Most companies still allocate significantly greater portions of their budget to customer acquisition than to customer retention. Most sales teams reward "hunters" far more generously than they reward "farmers," and…the compensation for customer service representatives generally has nothing to do with their critical value in retaining customers.
The lesson we continue to ignore is that it costs far more to win a new customer than to retain an existing customer. This is not exactly new information.
Many years ago, while I was working on a consulting assignment for AT&T, my contact pulled a sheet of paper from a file and handed it to me. It was a carbon copy of an internal study conducted by AT&T which stated that it cost five times more to generate a new customer than it did to sell to a current customer. The memo was written in 1918. Almost 100 years later, the lesson still holds true, except that the cost of acquiring, rather than retaining, is now on the order of 10 times higher.
Yet our metrics, compensation plans and organizational structures are still often driven by the "cult of acquisition." If we are serious about achieving the goal of true relationship marketing, we have to change how we allocate our budgets. We need to focus more clearly on the financial value of retention and lifetime customer value, and that has to be reflected in our metrics and budget allocation.

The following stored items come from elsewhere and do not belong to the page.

| formula | symmetry | case | theory | remark | result | measured |
|---|---|---|---|---|---|---|
| PtSSe | - | 2D sheet, biaxial strain ε∥ = +1% | PW91 | doubtful | ionization potential 6.39 eV | - |
| NaLiCo2O3 | P212121 | - | PBE+U | - | largest spin moment on one atom 2.590 μB | - |
| ordered In0.5Ga0.5Se | - | 2D sheet, biaxial strain ε∥ = +0.75% | DFT-r2SCAN | without LO-TO splitting | highest zone-center phonon 266 cm-1 | - |
| rock-salt chromium nitride | - | - | PET-OMat-S (machine-learned potential) | not the ground state | shear modulus (Hill average) 136.0 GPa; Young's modulus (Hill average) 332.9 GPa; elastic constant C11 453.0 GPa; elastic constant C12 74.48 GPa; elastic constant C44 108.8 GPa; Poisson's ratio (Hill average) 0.224 | Young's modulus = 400 GPa (B1-NaCl); CrN (Fm-3m): C11 = 540 GPa (film, X-ray diffraction strain analysis of a polycrystalline coating), Poisson's ratio = 0.22 (film) |
| lead sulfide (PbS) | - | 2D sheet, in the unit cell of PbSe | DFT-r2SCAN | - | ionization potential 5.05 eV | - |
| Cd2As3I | No. 15 | +4.5% equibiaxial strain in (001), other strain components zero | DFT-PBE | - | electron effective mass 0.29 m_e | - |
| ordered MgGe0.5Sn0.5O3 | No. 146 | - | DFT-r2SCAN | - | calculated smallest direct gap 4.156 eV | - |
| ordered CuGa0.5Al0.5Se2 | No. 82 | - | PET-OMat-S+D3(BJ) (machine-learned potential) | - | volume 21.5 Å³/atom | - |
| ordered CuSn0.5Ge0.5O3 | No. 146 | pressure: 4 GPa | DFT-HSE06 | - | largest spin moment on one atom 0.741 μB | - |
| AlBNAs | No. 187 | - | r2SCAN+D3(BJ) | - | volume 15.7 Å³/atom | - |
| NaSn2As2 | R-3m | +0.5% biaxial strain in the (0001) plane | DFT-PBEsol | - | lattice constant a 4.024 Å; lattice constant c 27.41 Å; density 5.317 g/cm³; mean distance to the nearest neighbour 2.769 Å; shortest distance from As to its first shell of neighbours 2.692 Å; longest distance from As to its first shell of neighbours 2.692 Å | unstrained NaSn2As2 (trigonal layered, SnAs bilayers, R-3m): a = 4.004, c = 27.594 Å (hexagonal setting, powder XRD) |
| TaY2PO8 | No. 8 | - | DFT-PBE | - | volume 11.8 Å³/atom | - |
| gold (Au) | - | - | DFT-PBE | - | bulk modulus 130 GPa | bulk modulus = 173.2 GPa (298 K, isothermal) |
| ordered GaAs0.75P0.25 | No. 215 | in the unit cell of In4As3P | DFT-PBEsol | doubtful: the pseudopotential, basis or grid may have caused an error | lowest optical phonon at the zone centre (negative if imaginary) 134.4 cm⁻¹ | - |
| HfSSe | P3m1 | - | PBE+D3(BJ) | - | volume 22.9 Å³/atom | - |
| DyPtBi | F-43m | -1.5% biaxial strain in the (001) plane | DFT-PBE | doubtful: the cells may be in different spin or electronic states, so their differences needn't come from the stated change | density of states within about 0.2 eV of the Fermi level 2.087 states/eV per atom; mean Fermi velocity 0.770 10⁵ m/s; spin polarisation near the Fermi level -88.88 %; largest spin moment on one atom 4.646 μB; energy relative to the unstrained cell -29.23 meV/atom | - |
| SnVS4 | - | 2D sheet, uniaxial strain of +2% in the sheet plane, transverse to the shortest primitive vector, no Poisson relaxation | DFT-PBEsol | - | magnetic moment 0.11 μB/atom | - |
| TaNb3C4 | Cmmm | +1% biaxial strain in the (001) plane | DFT-PBE | - | volume 11.4 Å³/atom | - |
| K2Sb2Al2O7 | No. 164 | - | DFT-PBEsol | - | volume 17.2 Å³/atom | volume = 17.00 Å³/atom (293 K, diffraction) |
| WGeSiO6 | No. 3 | - | rev-vdW-DF2 | - | lattice constant a 5.385 Å; lattice constant b 4.998 Å; lattice constant c 5.811 Å; density 4.160 g/cm³; mean distance to the nearest neighbour 1.694 Å; β of the conventional cell 103.8 ° | - |
| CrNiS2Br2 | - | 2D sheet | optB86b-vdW | - | magnetic moment 0.46 μB/atom | - |
| lanthanum metaborate (LaB3O6) | No. 5 | - | DFT-HSE06 | - | calculated smallest direct gap 6.939 eV | - |
| SnNb2Ba3O9 | No. 65 | in the unit cell of Ba3Ti2SnO9 | DFT-r2SCAN | - | density of states within about 0.4 eV of the Fermi level 0.207 states/eV per atom | - |
| SeMoO6 | No. 191 | - | PET-OMAD-S (machine-learned potential) | - | volume 13.6 Å³/atom | - |
| Hf3AlC | Pm-3m | - | DFT-PBEsol | - | volume 17.4 Å³/atom | - |
| GeSiP2 | P3m1 | - | PBE+D3(BJ) | doubtful | electron effective mass 0.34 m_e | - |
| Pd3Nb4P8 | No. 115 | - | AM05 | - | density of states within about 0.4 eV of the Fermi level 0.410 states/eV per atom | - |
| willemite-II Si3N4 | I-43d | +1% biaxial strain in the (001) plane | DFT-PBEsol | without LO-TO splitting | highest zone-center phonon 911 cm-1 | unstrained Si3N4 (beta, P63/m): highest zone-centre phonon = 1045 cm⁻¹ (ceramic, 300 K, micro-Raman) |
| ordered Ta0.5Nb0.5C | No. 164 | - | AM05 | - | density of states within about 0.4 eV of the Fermi level 0.327 states/eV per atom | - |
| W3Ti2 | No. 12 | - | MACE-MPA-0 (machine-learned potential) | without LO-TO splitting | highest zone-center phonon 235 cm-1 | - |
| Mn2EuP2 | No. 164 | - | DFT-PBEsol | - | density of states within about 0.2 eV of the Fermi level 0.868 states/eV per atom; spin polarisation near the Fermi level 39.49 %; largest spin moment on one atom 6.400 μB | - |
| In2PSb | P-4m2 | - | DFT-PBEsol | - | bulk modulus 52 GPa | - |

According to r²SCAN, Sr₃MgGe₂ (space group Ibam, no. 72) (calculated at 300 K) has a lattice thermal conductivity (a) of 1.6 W/(m K), a lattice thermal conductivity (b) of 1.6 W/(m K) and a lattice thermal conductivity (c) of 1.6 W/(m K).

According to r²SCAN, NaTlS2 (space group R-3m) (at 300 K) has a lattice thermal conductivity of 1.4 W/(m K), an isotopically pure lattice thermal conductivity of 1.4 W/(m K), a lattice thermal conductivity in 100 nm grains of 1.2 W/(m K), a lattice thermal diffusivity of 0.79 mm²/s, an isochoric heat capacity of 1.77 MJ/(m³ K) and a heat capacity weighted anharmonic linewidth percent of frequency of 7.3.

At the r²SCAN level, rhombohedral NdOF (space group R3̄m, no. 166) (calculated at 600 K) shows a lattice thermal conductivity of 3.9 W/(m K), an isotopically pure lattice thermal conductivity of 3.9 W/(m K), a lattice thermal conductivity in 100 nm grains of 3.0 W/(m K), a lattice thermal diffusivity of 1.5 mm²/s, an isochoric heat capacity of 2.65 MJ/(m³ K) and a heat capacity weighted anharmonic linewidth percent of frequency of 4.8.

According to r²SCAN, CoAs₂ (space group P2₁/c, no. 14) (calculated at 300 K) has a lattice thermal conductivity (a) of 27 W/(m K), a lattice thermal conductivity (b) of 31 W/(m K) and a lattice thermal conductivity (c) of 29 W/(m K). As measured, it has a thermal conductivity of 11.7 W/(m K) (polycrystal, 300 K, total thermal conductivity).

According to r2SCAN+rVV10, Ca₃BiN (space group P6₃/mmc, no. 194) (calculated at 300 K) has a lattice thermal conductivity of 5.6 W/(m K), an isotopically pure lattice thermal conductivity of 5.7 W/(m K), a lattice thermal conductivity in 100 nm grains of 4.4 W/(m K), a lattice thermal diffusivity of 3.7 mm²/s, an isochoric heat capacity of 1.51 MJ/(m³ K) and a heat capacity weighted anharmonic linewidth percent of frequency of 1.7.

According to r²SCAN, InGaWO₆ (space group P3̄1c, no. 163) (calculated at 300 K) has a lattice thermal conductivity of 6.5 W/(m K), an isotopically pure lattice thermal conductivity of 6.5 W/(m K), a lattice thermal conductivity in 100 nm grains of 4.1 W/(m K), a lattice thermal diffusivity of 2.4 mm²/s, an isochoric heat capacity of 2.73 MJ/(m³ K) and a heat capacity weighted anharmonic linewidth percent of frequency of 2.8.

At the r²SCAN level, ordered Ba₀.₅Sr₀.₅CuO₂ (space group Amm2, no. 38) (calculated at 600 K) shows a lattice thermal conductivity of 1.9 W/(m K), an isotopically pure lattice thermal conductivity of 1.9 W/(m K), a lattice thermal conductivity in 100 nm grains of 1.6 W/(m K), a lattice thermal diffusivity of 0.72 mm²/s, an isochoric heat capacity of 2.57 MJ/(m³ K) and a heat capacity weighted anharmonic linewidth percent of frequency of 7.8.

At the r²SCAN level, BaMgSn (space group Pnma, no. 62) (calculated at 300 K) shows a lattice thermal conductivity (a) of 2.4 W/(m K), a lattice thermal conductivity (b) of 2.7 W/(m K) and a lattice thermal conductivity (c) of 1.8 W/(m K).

At the r²SCAN level, Ga₄CO₄ (space group Cmc2₁, no. 36) (calculated at 300 K) shows a lattice thermal conductivity (a) of 24 W/(m K), a lattice thermal conductivity (b) of 14 W/(m K) and a lattice thermal conductivity (c) of 18 W/(m K).

At the r²SCAN level, spinel ZnSc₂O₄ (calculated at 300 K) shows a lattice thermal conductivity of 15 W/(m K), an isotopically pure lattice thermal conductivity of 15 W/(m K), a lattice thermal conductivity in 100 nm grains of 7.9 W/(m K), a lattice thermal diffusivity of 5.6 mm²/s, an isochoric heat capacity of 2.70 MJ/(m³ K) and a heat capacity weighted anharmonic linewidth percent of frequency of 1.8.

According to r²SCAN, RbCr₅S₈ (space group C2/m, no. 12) (calculated at 300 K) has a lattice thermal conductivity (a) of 3.6 W/(m K), a lattice thermal conductivity (b) of 11 W/(m K) and a lattice thermal conductivity (c) of 2.9 W/(m K).

At the r²SCAN level, YScCF₂ (space group P3m1, no. 156) (calculated at 300 K) shows a lattice thermal conductivity (a) of 5.6 W/(m K), a lattice thermal conductivity (b) of 5.6 W/(m K) and a lattice thermal conductivity (c) of 3.3 W/(m K).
Computed values

crystal  space group  system  functional  remark  result  experiment
hexagonal MgCN$_{2}$  P6$_{3}$/mmc  -  r2SCAN  -  lattice parameter along the a axis 3.254 Å; cell length c 9.422 Å; volumetric mass density 2.473 g/cc; average nearest-neighbor distance 1.467 Å; shortest N–neighbor distance in the first coordination shell 1.226 Å; first-shell N bond distance (max.) 1.226 Å  -
orthorhombic Zn$_{3}$CdS$_{4}$  Amm2  -  r2SCAN  -  lattice parameter along the a axis 3.884 Å; length of lattice vector b 7.803 Å; cell length c 11.06 Å; volumetric mass density 4.328 g/cc; average nearest-neighbor distance 2.358 Å; average distance d$_{avg}$ from S to the 4 nearest atoms 2.389 Å  -
orthorhombic B$_{5}$N$_{3}$PAs  Imm2  -  r2SCAN  -  lattice parameter along the a axis 2.864 Å; length of lattice vector b 2.875 Å; cell length c 20.23 Å; volumetric mass density 4.029 g/cc; average nearest-neighbor distance 1.729 Å  -
tetragonal Zn$_{2}$Mg$_{2}$SeTe$_{3}$  P$\bar{4}$m2  -  HSE06  -  lattice parameter along the a axis 4.360 Å; cell length c 12.48 Å; volumetric mass density 4.485 g/cc; average nearest-neighbor distance 2.656 Å  -
orthorhombic CaSrBaF$_{6}$  Imm2  -  r2SCAN  -  lattice parameter along the a axis 4.117 Å; length of lattice vector b 5.858 Å; cell length c 12.23 Å; volumetric mass density 4.267 g/cc; average nearest-neighbor distance 2.438 Å  -
hexagonal Cu$_{2}$Ni$_{3}$Y  P6/mmm  (0001) in-plane biaxial strain of +1.5%  r2SCAN  -  lattice parameter along the a axis 4.982 Å; cell length c 3.884 Å; volumetric mass density 7.799 g/cc; average nearest-neighbor distance 2.493 Å; shortest Ni–neighbor distance in the first coordination shell 2.417 Å; first-shell Ni bond distance (max.) 2.491 Å  -
orthorhombic CuYBaSe$_{3}$  Cmcm  (001) in-plane biaxial strain of -2%  r2SCAN  -  lattice parameter along the a axis 4.085 Å; length of lattice vector b 13.74 Å; cell length c 10.76 Å; volumetric mass density 5.791 g/cc; average nearest-neighbor distance 2.648 Å; shortest Se–neighbor distance in the first coordination shell 2.455 Å  -
orthorhombic PdV$_{5}$  Cmmm  -0.75% [001] uniaxial strain  r2SCAN  -  lattice parameter along the a axis 4.386 Å; length of lattice vector b 12.31 Å; cell length c 2.978 Å; volumetric mass density 7.462 g/cc; average nearest-neighbor distance 2.495 Å; shortest V–neighbor distance in the first coordination shell 2.455 Å  -
cubic PtMgLiSb  F$\bar{4}$3m  -  PBEsol  -  lattice parameter along the a axis 6.459 Å; volumetric mass density 8.579 g/cc; average nearest-neighbor distance 2.797 Å  a = 6.308 Å (filled zincblende type)
Si5C3  R3m  -  r2SCAN  -  lattice parameter along the a axis 3.167 Å; cell length c 34.26 Å; volumetric mass density 2.954 g/cc; average nearest-neighbor distance 1.887 Å  -
tetragonal Zn$_{2}$LiAu$_{3}$  P4/mmm  -  r2SCAN  doubtful: the k-mesh, or the interpolation on it, may be too coarse  lattice parameter along the a axis 3.146 Å; cell length c 9.280 Å  -
tetragonal Al$_{5}$NbTaTi  P4/mmm  -  r2SCAN  -  lattice parameter along the a axis 3.948 Å; cell length c 8.275 Å; volumetric mass density 5.878 g/cc; average nearest-neighbor distance 2.792 Å  -
monoclinic SnHfSi$_{2}$CGe$_{3}$  Cm  -  r2SCAN  -  lattice parameter along the a axis 13.46 Å; length of lattice vector b 3.881 Å; cell length c 6.228 Å; volumetric mass density 6.009 g/cc; average nearest-neighbor distance 2.231 Å; lattice angle β of the conventional cell 97.79 degrees  -
ZrTi3Si4  Cm  +2% uniaxial strain along [100]  r2SCAN  -  lattice parameter along the a axis 7.326 Å; length of lattice vector b 7.224 Å; cell length c 5.090 Å; volumetric mass density 4.588 g/cc; average nearest-neighbor distance 2.493 Å; shortest Zr–neighbor distance in the first coordination shell 2.619 Å  -
tetragonal TiHfN$_{2}$O  I4mm  -  r2SCAN  -  lattice parameter along the a axis 3.882 Å; cell length c 10.40 Å; volumetric mass density 5.726 g/cc; average nearest-neighbor distance 1.926 Å  -
monoclinic ZnCd$_{3}$Te$_{4}$  Pm  -  r2SCAN  -  lattice parameter along the a axis 7.478 Å; length of lattice vector b 4.540 Å; cell length c 7.895 Å; volumetric mass density 5.657 g/cc; average nearest-neighbor distance 2.747 Å; lattice angle β of the conventional cell 90.03 degrees  -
DFT results

Q: What does HSE06 give for the (101) surface of Ta5Mo2 [I4/mmm] (9.6 Å film)?
A: The calculated band gap is 0.00 eV.

Task: estimate the PBEsol result for the Cu<sub>Mn</sub><sup>0</sup> defect in tetragonal GaCu<sub>2</sub>Mn [P4/mmm] (32-atom supercell, referenced to the pure elements).
Answer: defect formation energy 0.03 eV

Task: estimate the optB88-vdW result for the Cl<sub>O</sub> defect (3-fold site) in orthorhombic CuGeO<sub>3</sub> (substitution level 1/24) (remark: not the ground state; doubtful: the moment doesn't fit the electron count, so bands are partly filled on this k-mesh).
Answer: calculated gap between filled and empty levels 0.000 eV

Q: What does r2SCAN+rVV10 give for orthorhombic AlZn<sub>4</sub>Au<sub>3</sub>Y<sub>2</sub> [C222]?
A: The density of states within about 0.4 eV of the Fermi level is 0.435 states/eV per atom.

Q: What does AM05 give for orthorhombic AlCu<sub>3</sub>Zr<sub>2</sub> [Fmmm]?
A: The density of states within about 0.4 eV of the Fermi level is 0.603 states/eV per atom.

Q: What does r2SCAN give for the Al<sub>Co</sub><sup>0</sup> defect in tetragonal Al<sub>5</sub>CoY [P4/mmm] (28 atoms per supercell)?
A: The density of states within about 0.4 eV of the Fermi level is 0.309 states/eV per atom.

Task: estimate the HSE06 result for monoclinic OsRb<sub>2</sub>O<sub>2</sub>F<sub>4</sub> [C2/m].
Answer: density 5.029 g/cm³ and β of the conventional cell 91.81 °

Task: estimate the r2SCAN+rVV10 result for monoclinic Pb<sub>3</sub>SnSe<sub>4</sub> [C2/m].
Answer: shear modulus (Hill average) 12.83 GPa, Young's modulus (Hill average) 32.70 GPa and Poisson's ratio (Hill average) 0.275

Q: What does PBEsol give for a (11-20)-oriented surface of hexagonal PdBaAs [P-6m2] (8.6-Å-thick slab)?
A: The calculated band gap is 0.00 eV.

Task: estimate the r2SCAN result for Zn substituting for Au in BaAu [Pnma] (1 in 16).
Answer: lattice constant a 8.426 Å, lattice constant b 4.967 Å, lattice constant c 6.435 Å, mean distance from the doped site to its 9 nearest neighbours 3.346 Å and change in volume per atom 0.459 %

Q: What does r2SCAN+rVV10 give for a (100)-oriented surface of tetragonal SnCd<sub>2</sub>GeAs<sub>4</sub> [I-4] (15.1-Å-thick slab)?
A: The electron affinity is 4.10 eV.

Task: estimate the r2SCAN result for a (101)-oriented surface of tetragonal In<sub>2</sub>Ba<sub>3</sub>O<sub>4</sub>S<sub>2</sub> [I4/mmm] (12.7-Å-thick slab).
Answer: ionization potential 4.69 eV

Task: estimate the PBEsol result for monoclinic ZnCdMg<sub>2</sub>S<sub>4</sub> [Cm].
Answer: hole mass (harmonic mean over directions) 0.527 m_e, shear modulus (Hill average) 20.05 GPa, Young's modulus (Hill average) 54.39 GPa, Poisson's ratio (Hill average) 0.356 and longitudinal speed of sound in a polycrystal 5.208 km/s

Q: What does r2SCAN give for the (100) surface of MgNiSn2 [Cmmm] (9.2 Å film)?
A: The mean distance to the nearest neighbour is 2.612 Å, the distance between the film's outermost nuclei is 7.021 Å and the shortest distance between two atoms is 2.590 Å.

Task: estimate the PBEsol result for the Vac<sub>Si</sub><sup>0</sup> defect (site 4 of 12) in triclinic GeSi<sub>12</sub>C<sub>3</sub> [P1] (32-atom supercell, referenced to the pure elements) (remark: doubtful: it relaxed to a cell whose proportions differ from the given one's by over 8%).
Answer: defect formation energy 0.37 eV

Q: What does SCAN give for the Na<sub>Mg</sub> defect (site 2 of 2) in rhombohedral BiMgO<sub>3</sub> [R3] (substitution level 1/8)?
A: The calculated widest gap near the Fermi level is 0.620 eV and the calculated gap between filled and empty levels is 0.350 eV.

Task: estimate the PET-OMat-S+D3(BJ) (machine-learned potential) result for Na₂ScSbSeS₃ [Pm].
Answer: bulk modulus 49 GPa

Task: estimate the r2SCAN result for the (100) surface of Cd5S2Se3 [C2] (9.5 Å film).
Answer: surface energy 0.73 J/m²

Q: What does HSE06 give for the Br<sub>S</sub> defect (site 2 of 6) in monoclinic KP<sub>2</sub>BiS<sub>6</sub> [P2<sub>1</sub>] (substitution level 1/24)?
A: The calculated widest gap near the Fermi level is 1.341 eV, the calculated gap between filled and empty levels is 1.341 eV, the net spin moment of the cell is 1 μB and the largest spin moment on one atom is 0.209 μB.
Experimentally, KP2BiS6 (P21) has an optical gap of 2.3 eV (give or take 0.1, at room temperature, by diffuse reflectance, on a powder).

Task: estimate the EAM (force field) result for rhombohedral Al<sub>4</sub>AgCo<sub>2</sub> [R3m] (remark: doubtful: it relaxed to a cell whose proportions differ from the given one's by over 8%; without LO-TO splitting).
Answer: top optical phonon 304 cm⁻¹

Q: What does r2SCAN give for a (11-20)-oriented surface of hexagonal Ta<sub>3</sub>AsP<sub>2</sub> [P-6m2] (9.9-Å-thick slab)?
A: The work function is 4.31 eV.

Q: What does MACE-MPA-0 (machine-learned potential) give for tetragonal ZnLiPO<sub>4</sub> [I-4]?
A: The energy of formation is -2.29 eV per atom.

Task: estimate the r2SCAN result for rhombohedral Ga<sub>4</sub>NiPd<sub>2</sub>Ca [R-3m].
Answer: density of states within about 0.2 eV of the Fermi level 0.335 states/eV per atom

Task: estimate the HLE17 result for the Cr<sub>Mg</sub> defect in tetragonal Al<sub>2</sub>MgO<sub>4</sub> [I4<sub>1</sub>/amd] (substitution level 1/4).
Answer: net spin moment of the cell 4 μB and largest spin moment on one atom 3.787 μB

The best way to achieve increased customer engagement and retention is to create what I call Reciprocity of Value-based relationships with our customers. These are relationships in which customers trust us to deliver increasingly relevant and personalized online and offline customer experiences, based on the in-depth preferences they opt-in to share with us.
The quality of the information customers choose to share with us during these reciprocal value exchanges is a game-changer from a competitive point of view, but it's also something more. The presence of that opt-in preference data that consumers have chosen to trust a company with is the best real-world indication of a marketing organization's willingness to walk its own talk when it comes to true customer engagement.